GOLDEN boy Galal Yafai booked a brutal debut on Sunday — after being Team GB’s shock Olympic star.
The Birmingham fighter, 29, was crowned flyweight champ in Tokyo last summer to cap a Cinderella story, having worked in a Land Rover factory.
Yafai will make his professional debut on Sunday evening
Almost all Yafai’s amateur bouts — taking in two Olympic Games — were scheduled for three rounds and a pro bow is usually an easy four or six.
But the superfit youngest of three boxing brothers is boldly launching himself into a ten-round clash against Carlos Bautista at London’s O2 as he attacks the 8st division.
Ahead of facing the Mexican, he grinned: “I was sound with the idea. I am pretty fit and think I can do the ten rounds.
“Hopefully it doesn’t go the full ten but I’m sure I’ll cope if it does. I don’t want to go out all guns blazing in the first few rounds and blow a gasket.
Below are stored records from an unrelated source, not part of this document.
Q: What does GGA-PBE give for TiMo6 in No. 12 (remark: doubtful: it includes the strain energy of another functional's geometry)?
A: The ΔHf is -0.07 eV per atom.

Q: What does GGA-PBEsol give for the (110) surface of Cs2GeF6 in Fm-3m (13.0 Å film)?
A: The surface formation energy is 0.18 J m⁻².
Calculated properties

ordered GaTe0.5S0.5 [#164] ([1-100] axis strained uniaxially by -1.6%) was studied in r2SCAN+D3(BJ), where its calculated minimum direct energy gap equals 0.172 eV.
Ta3Ga4 [Immm] was studied in DFT-PBEsol, where its cell volume per atom equals 16 A^3/atom.
K7Au5Sb4O16 [P2] was studied in DFT-PBEsol, where its mass per unit volume equals 6.641 g/cc, its average nearest-neighbor distance ⟨dNN⟩ equals 2.148 Å, its lattice constant a equals 7.668 Å, its b equals 7.064 Å, its unit cell dimension c equals 9.246 Å and its angle between the a and c axes of the conventional cell equals 91.94 degrees.
Zr2Nb4FeAs2 [#38] was studied in SevenNet-0 (machine-learned potential), where its lowest optical-branch frequency at the BZ center (negative for an imaginary mode) equals 72.62 1/cm.
Zn6S3SeTe2 [#8] was studied in DFT-PBEsol, where its lattice constant a equals 14.78 Å, its b equals 3.987 Å, its unit cell dimension c equals 9.505 Å, its mass per unit volume equals 5.070 g/cc, its average nearest-neighbor distance ⟨dNN⟩ equals 2.392 Å and its angle between the a and c axes of the conventional cell equals 105.9 degrees.
Within M06-SX, Pd3WSe5 [#146] is found to have a calculated band-gap energy of 0.0 eV.
Within DFT-r2SCAN, LaNiO6Br [#149] (remark: not the ground state; doubtful) is found to have a directional harmonic mean hole mass ⟨1/mh*⟩⁻¹ of 4.038 m₀.
orthorhombic Cu2CdGeS4 ([001] axis strained uniaxially by -1.6%) was studied in sX-LDA, where its calculated minimum direct energy gap equals 1.842 eV. When unstrained Cu2CdGeS4 (Pmn21) is measured, the band gap is 2.04 eV (powder, external quantum efficiency edge).
4H-Ge ([0001] axis strained uniaxially by +1%) was studied in GFN1-xTB (tight binding), where its cell volume per atom equals 24 A^3/atom. Experimentally, unstrained Ge (Fd-3m) has a volume of 22.64 Å³/atom (298 K, diffraction).
Within CHGNet 0.3.0+D3(BJ) (machine-learned potential), C6H6In2F2Se4 [#2] (under an applied pressure of 1 GPa) is found to have a cell volume per atom of 15 A^3/atom.
Within DFT (LDA), MgTaRuIr [F-43m] is found to have a cell volume per atom of 15 A^3/atom.
Within M06-SX, C2Cl6Zn [#14] (under an applied pressure of 2 GPa) is found to have a calculated minimum direct energy gap of 5.084 eV.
First-principles data

* tetragonal Co4Pt5Zn intermetallic (space group P4/mmm), Fe_Pt defect (site 1 of 3), 10% Fe: DFT (r2SCAN) (remark: doubtful: differences from other cells or methods may come from unequal k-meshes, smearings or other settings) total spin magnetic moment of the cell 21.95 μ_B
* Zn3Ga2Ge3N8 (space group P-4), neutral Ge vacancy (site 2 of 2), 32-atom cell: DFT (r2SCAN) total spin magnetic moment of the cell 4 μ_B, largest on-site spin moment 0.611 μ_B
DFT results

We ran vdW-DF2 on InB<sub>4</sub>NAs<sub>4</sub> (R3m) (-1.2% biaxial strain in the (10-10) plane) (remark: doubtful: the gap is so narrow that the bands may be crossed or inverted) and found that its computed band gap is 0.1 eV.
We ran HISS on YZrZn<sub>2</sub> (Fm-3m) and found that its bulk modulus is 86 GPa.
Calculated properties

| Formula | Case | Theory | Distance between Ge and Si at the transition state, the shorter of two bonds the reaction forms [angstrom] | TS bond distance Ge-Si, longer of the two bonds formed in the reaction [angstrom] | TS bond length of the Ge–Ge bond that is cleaved [angstrom] | Lower bound on the imaginary frequency of the transition state [1/cm] |
|---|---|---|---|---|---|---|
| otherwise H-covered Si(001)-2×1 with rebonded SB steps | reaction Ge2H6(g) → GeH3* + GeH3* (dissociative adsorption) at two neighbouring rebonded atoms at a step's foot (bare Si and bare Si), 4.73 nm² cell | r2SCAN+rVV10 | 2.74 | 3.09 | 2.53 | 159 |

Simulation summary

Ta4AlW5 (P4/mmm, No. 123), +1.2% equibiaxial strain in (100) by MS1 => density of states within about 0.2 eV of the Fermi energy 0.740 states/eV per atom
Ru4CuAl5 (P4/mmm, No. 123), +3% [100] uniaxial strain by AM05 => density of states within about 0.2 eV of the Fermi energy 0.598 states/eV per atom
Ca2Ir4InSi3 (P-4m2, No. 115) by HSE06 => density of states within about 0.2 eV of the Fermi energy 0.285 states/eV per atom, Hill-averaged shear modulus G_H 51.66 GPa, Young's modulus (Voigt–Reuss–Hill average) 139.7 GPa, single-crystal elastic constant C11 215.0 GPa, single-crystal elastic constant C12 128.2 GPa, single-crystal elastic constant C13 125.4 GPa
Pt3Al (Pm-3m), +0.8% biaxial strain in the (110) plane by HSE06 => density of states within about 0.2 eV of the Fermi energy 0.505 states/eV per atom, ⟨v_F⟩ 5.294 10⁵ m/s, E_strained − E_unstrained 2.161 meV atom⁻¹, mean in-plane stress σ_∥ (positive = tensile) 3.345 GPa
AuSnSb (F-43m, No. 216) by sX-LDA (remark: doubtful) => density of states within about 0.2 eV of the Fermi energy 0.230 states/eV per atom
Zr2Nb2CN (P3m1, No. 156) by PBEsol => density of states within about 0.2 eV of the Fermi energy 0.671 states/eV per atom
CoNi2Se4 (C2/m, No. 12), +1% biaxial (010) strain at constant perpendicular cell length by TM => density of states within about 0.2 eV of the Fermi energy 0.621 states/eV per atom
TiPt2S2Se4 (P-3m1, No. 164), +1% equibiaxial strain in (0001) by vdW-DF-cx => density of states within about 0.2 eV of the Fermi energy 0.333 states/eV per atom, E_strained − E_unstrained 1.715 meV atom⁻¹, mean in-plane stress σ_∥ (positive = tensile) 1.410 GPa
TiMo7 (Cmmm), -2% biaxial strain in the (100) plane by r²SCAN => density of states within about 0.2 eV of the Fermi energy 0.656 states/eV per atom, E_strained − E_unstrained 20.00 meV atom⁻¹, mean in-plane stress σ_∥ (positive = tensile) -10.07 GPa
TiPtNi2Si4 (Pm, No. 6), -3% [001] uniaxial strain by LDA => density of states within about 0.2 eV of the Fermi energy 0.574 states/eV per atom
AgCu (P4/mmm, No. 123), +2% [100] uniaxial strain by AM05 => density of states within about 0.2 eV of the Fermi energy 0.288 states/eV per atom, ⟨v_F⟩ 11.79 10⁵ m/s
ScSi2 (Cmcm) by PBEsol => density of states within about 0.2 eV of the Fermi energy 0.363 states/eV per atom, Hill-averaged shear modulus G_H 81.89 GPa, Young's modulus (Voigt–Reuss–Hill average) 193.2 GPa, isotropic Poisson ratio (VRH) 0.180, polycrystalline longitudinal sound velocity 7.787 km s⁻¹, shear sound speed (polycrystalline) 4.867 km s⁻¹
Ag2HgSiSe3Te (Cm, No. 8) by WC => density of states within about 0.2 eV of the Fermi energy 0.064 states/eV per atom
PdAu4Ag3 (I4/mmm, No. 139), -1.2% equibiaxial strain in (001) by PBEsol => density of states within about 0.2 eV of the Fermi energy 0.294 states/eV per atom, E_strained − E_unstrained 1.880 meV atom⁻¹, mean in-plane stress σ_∥ (positive = tensile) -1.510 GPa
Pd2Ge (P4/nmm, No. 129) by r2SCAN-L => density of states within about 0.2 eV of the Fermi energy 0.196 states/eV per atom, E − E(P-62m) 43.40 meV atom⁻¹
MgGe2 (P6/mmm, No. 191) by LDA (VWN) => density of states within about 0.2 eV of the Fermi energy 0.411 states/eV per atom, ⟨v_F⟩ 11.12 10⁵ m/s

Computed values

NiRhLaP2 (P4/nmm), (100) slab, 6.1 Å film / HISS / D(E) averaged from about 0.2 eV below to about 0.2 eV above E_F 0.174 states/eV per atom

formula  space group  case  theory  remark  formation energy from the elements [eV per atom]  measured
lanthanum lead tin oxide (La2PbSnO6)  P4/mmm  -  DFT-PBEsol  -  -1.92  -
In4Sb3P  P-43m  -  AM05  -  -0.11  -
hafnium zirconium titanium silicide (Hf2ZrTiSi4)  Pm  -  DFT-PBE  doubtful: it includes the strain energy of another functional's geometry  -0.86  -
WNbSiGe  Pmm2  -  MS2  -  -0.08  -
InSbTe3  -  2D sheet  DFT-PBEsol  -  -0.15  -
Sr2MnRePb4  I-4m2  -  r2SCAN+rVV10  doubtful: it includes the strain energy of another functional's geometry  0.03  -
potassium tantalum niobium oxide (K2TaNbO6)  P4/mmm  -  DFT (LDA)  doubtful: it includes the strain energy of another functional's geometry  -2.98  -
Li2CuBi  Fm-3m  -  DFT-PBEsol  -  -0.20  -
ThCr2Si2-type Pd2BaAs2  I4/mmm  -  revTPSS  doubtful: it includes the strain energy of another functional's geometry  -0.75  -
WAl5 intermetallic  P6_322  -  WC  doubtful: it includes the strain energy of another functional's geometry  -0.16  -
HgPbSSe  Pmm2  -  DFT-PBE  -  -0.23  -
YSc2In2N5  R-3m  -  PET-OMat-S (machine-learned potential)  -  -1.01  -
Re4Se3Te5  Pm  -  DFT-PBE  doubtful: it includes the strain energy of another functional's geometry  -0.01  -
Pb2Cs2Cl3Br3  P4mm  -  PBE+SOC  doubtful: it includes the strain energy of another functional's geometry  -1.57  -
bismuth manganese oxide (BiMnO3)  R3m  -  DFT-PBE  -  -1.42  -
vanadium oxide (VO2)  Pnma  -  LAK  doubtful: it includes the strain energy of another functional's geometry  -2.71  V2O4 (P21/c): formation enthalpy = -342 kcal/mol (298 K)
GaAgSSe  Cc  -  DFT-PBE  doubtful: it includes the strain energy of another functional's geometry  -0.46  -
ruthenium cobalt silicide (RuCoSi2)  P4/mmm  -  TPSS  -  -0.58  -
tantalum tin oxide (Ta3SnO6)  P6_3/mcm  -  DFT-PBE  -  -2.18  -
Mn3Co3GaPb  P4mm  -  DFT-PBEsol  -  0.20  -
ordered Mg0.4Hg0.6S  Imm2  -  SevenNet-l3i5 (machine-learned potential)  -  -0.63  -
NaLi2Te3  P-62m  -  MACE-MPA-0 (machine-learned potential)  -  -0.72  -
titanium tungsten carbide (Ti5W3C4)  R3m  -  PET-MAD-S 1.6 (machine-learned potential)  -  -0.52  -
IrGa3 intermetallic  P4_2/mnm  -  DFT (LDA)  doubtful: it includes the strain energy of another functional's geometry  -0.34  formation enthalpy = -165 kJ/mol (298 K, direct synthesis calorimetry)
Computed values

With r2SCAN+U, we obtain for CuMn(PO4)2 (space group P1, triclinic) a net spin moment of 0.00 μB/atom. With DFT-r2SCAN, we obtain for Y2Pt3GaGe4 (space group P-4m2, tetragonal) a Fermi-level DOS projected onto Y 4d orbitals (per eV per Y atom) of 0.34, a Fermi-level DOS projected onto Pt 5d orbitals (per eV per Pt atom) of 0.15, a Fermi-level DOS projected onto Ga 4s orbitals (per eV per Ga atom) of 0.055, a Fermi-level DOS projected onto Ga 4p orbitals (per eV per Ga atom) of 0.12, a Fermi-level DOS projected onto Ge 4s orbitals (per eV per Ge atom) of 0.032 and a Fermi-level DOS projected onto Ge 4p orbitals (per eV per Ge atom) of 0.17. Calculations on C30H20Co2N6O8 (space group P-1, triclinic) with r2SCAN+rVV10 yield a bulk modulus K of 18 GPa. Calculations on BaPd2Al (space group R-3m, rhombohedral) with DFT-r2SCAN yield a reflectance at a wavelength of 450 nm of 44 %, a reflectance at a wavelength of 550 nm of 48 %, a reflectance at a wavelength of 633 nm of 56 % and a reflectance at a wavelength of 650 nm of 59 %.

“There is a lot of expectation on myself but the Olympic gold is in my past now.”
Leaping in at the deep end is hopefully the springboard Yafai needs to land a world title inside just ten fights.
But he has seen enough of boxing’s dark side — in his own amateur struggles and the careers of brothers Gamal and Kal — to know it will not be easy.
He said: “I believe I am good enough to be a world champion, 100 per cent. But it doesn’t mean it is going to happen.
“There are always ups and downs in boxing. I’ve seen first and second hand with my brothers.
“So I will just try to work hard and see what happens.”
Sections of the O2 roof were blown off by Storm Eunice but repairs have been a success and Sunday’s show is on.
Yafai said: “I’m used to fighting in empty arenas in places like Bulgaria and Hungary, being bored all week in the hotel, so all this is a nice change.
“This is a lot more fun, we’ve been put up in a nice hotel and I am just ready to go now.”
Hackney’s WBO cruiserweight champ Lawrence Okolie, 29, headlines against Michal Cieslak.
And he insists he did not panic when the venue’s roof blew off.
Ahead of his fight with Polish slugger Cieslak, 32, Okolie said: “I was actually quite calm about it all.
He will begin his pro journey in a 10-round contest at the 02
“I thought the worst-case scenario would be the fight getting relocated and maybe it might be delayed.
“But I never try to let anything get to me — I like to take everything as it comes.”
Meanwhile, Okolie still cannot help laughing when anyone calls him a world champion.
He claimed the cruiserweight crown last March and is now the proud owner of a faultless 17-0 start to his career.
His story is even more surreal as he was bullied over his obesity as a child and — just ten years ago — worked in a McDonald’s and considered a career in social services.
The inspirational turnaround from flipping burgers to headlining at the O2 still has him smiling.
He explained: “It is starting to feel a bit more normal but I do still laugh when someone calls me ‘the world champion’.
“I always felt I was meant to do something — but I did not know what that was. I was considering becoming a manager at McDonald’s and because my mum is involved in social work, that was also something that I was looking at.”
The 14st 4lb ace is itching to unify against any of the three other champs with WBC, IBF and WBA belts.
But he has found it a frustrating struggle and so could leap up to the heavyweights sooner than expected.
He warned: “Everyone knows I want to unify the division and, ideally, go for undisputed with all four belts.
“But if these other champions avoid me, I’ll move up and get some real dance partners.”